Secondly, insecurity over the Golan Heights is heightened by the international community’s refusal to recognize Israeli sovereignty there. Many countries refuse to even acknowledge that the current military reality presents pragmatic challenges to any possibility of an Israel withdrawal. Every year, countries pass several resolutions at the United Nations calling for Israel to withdraw from the Golan.
     
LASTLY, the Biden administration has triggered insecurity on the Golan. From the first moment it articulated its foreign policy, while it spoke of support for Israel’s retention of the Golan at this time, it did not promise sovereignty recognition.
     
Already in February, US Secretary of State Antony Blinken told CNN that, “As a practical matter, the control of the Golan in that situation I think remains of real importance to Israel’s security. Legal questions are something else – and over time, if the situation were to change in Syria, that’s something we [will] look at, but we are nowhere near that.”
     
In April, State Department spokesman Ned Price told reporters there was no change to existing policy.
     
The Biden administration’s inability to pledge sovereignty recognition has concerned US legislators who believe the Golan should be within Israel’s permanent borders.
     
Last month Rep. Mike Gallagher (R-Texas) and Sen. Ted Cruz (R-Texas) introduced the Israeli Sovereignty Reassurance Act (ISRA) designed to enshrine US recognition of the Golan as part of the State of Israel.
     
At the time Gallagher said, “The Golan Heights provide Israel with defensible borders and serves as a key buffer between Israel and the chaos in Syria.
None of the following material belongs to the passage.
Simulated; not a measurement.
{"formula": "CH3LiO3", "space_group": "Pna2_1", "property": "second-order optical susceptibility", "method": {"name": "r²SCAN perturbation theory to third order, for the electrons at low frequency with the ions held, on the structure from r²SCAN+rVV10", "program": "The DFT code, with our own scripts for the figures over directions", "known_error": "In our tests on 17 crystals with gaps over 1.5 eV in r²SCAN, a main entry was typically 15% from the one measured with infrared light and at worst 3 times it, in NaNO₂, and small entries were far rougher."}, "notes": ["The response has local fields but no excitons, and keeps r²SCAN's own gap, which is about 5.9 eV on its k-mesh, though a mesh can miss the band edges.", "d is half of χ⁽²⁾, in Voigt's notation with x, y and z along a, b and c. Symmetry, and Kleinman's at low frequency, gives the entries that aren't listed, and all change sign in the inverted crystal.", "A powder's d is Kurtz and Perry's root mean square over orientations, which ignores phase matching. The largest d is a size, without its sign.", "Miller's ratio is the powder's d over the cube of the mean linear susceptibility.", "The groups that contain hydrogen are held in one orientation here. In a real crystal such groups often turn or are disordered, which can average their share of the effect away.", "The remaining notes are on the crystal's structure and ground state.", "The gap in r²SCAN+rVV10 is typically 20 to 30% too narrow, by our tests."], "structure": {"cell": {"a": 9.917, "b": 6.206, "c": 4.759}, "sites": [["Li", "4a", 0.0515, 0.114, 0], ["H", "4a", 0.0196, 0.5197, 0.3843], ["H", "4a", 0.1275, 0.6038, 0.6046], ["H", "4a", 0.2087, 0.6482, 0.1068], ["C", "4a", 0.2008, 0.1083, 0.4821], ["O", "4a", 0.0301, 0.6055, 0.5561], ["O", "4a", 0.0917, 0.0815, 0.6115], ["O", "4a", 0.2142, 0.0943, 0.2199]], "relaxed_in": "r²SCAN+rVV10", "starting_structure": "a calculated one from the Materials Project"}, "values": {"powder_d_pm_per_V": 0.55, "largest_d_with_pump_and_harmonic_polarised_alike_pm_per_V": 0.96, "light_polarised_for_that_d": "along c", "d_pm_per_V": {"d33": -0.96, "d31": 0.67, "d32": 0.3}, "refractive_indices_for_light_polarised": {"along a": 1.509, "along b": 1.378, "along c": 1.537}, "miller_ratio_pm_per_V": 0.333}, "ground_state": {"method": "r²SCAN+rVV10", "program": "dft", "energy_above_hull_meV_per_atom": 68, "magnetic_order": "none"}, "run_times": {"this_property": ["r²SCAN DFPT Raman tensors and χ⁽²⁾ with their ground state (32 atoms, 24 k-points, further k-points of its own for the field's response): 23 s on 16 vCPUs (AMD EPYC)."]}}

At a time when Israel — our most important ally in the Middle East — is literally under attack, we should do everything in our power to ensure they can defend themselves.
     
“Ensuring we continue to recognize their sovereignty over the Golan Heights is the most basic way we can do so,” he added.
     
Just last week, members of the House Foreign Affairs Committee also attempted to press US Ambassador to the UN Linda Thomas-Friedman on the matter.
     
“This is an issue the administration is still working on,” Thomas-Greenfield said. She clarified, however, that “we have not changed any of the decisions of the prior administration” and that the issue is not on the agenda at this time.
     
For those with the long view in mind, her answer was hardly reassuring. Friday's headlines might have been premature.
     
But for those battling for Israeli sovereignty on the Golan, her words bear a warning for a future time when such a headline might indeed be the news of the day.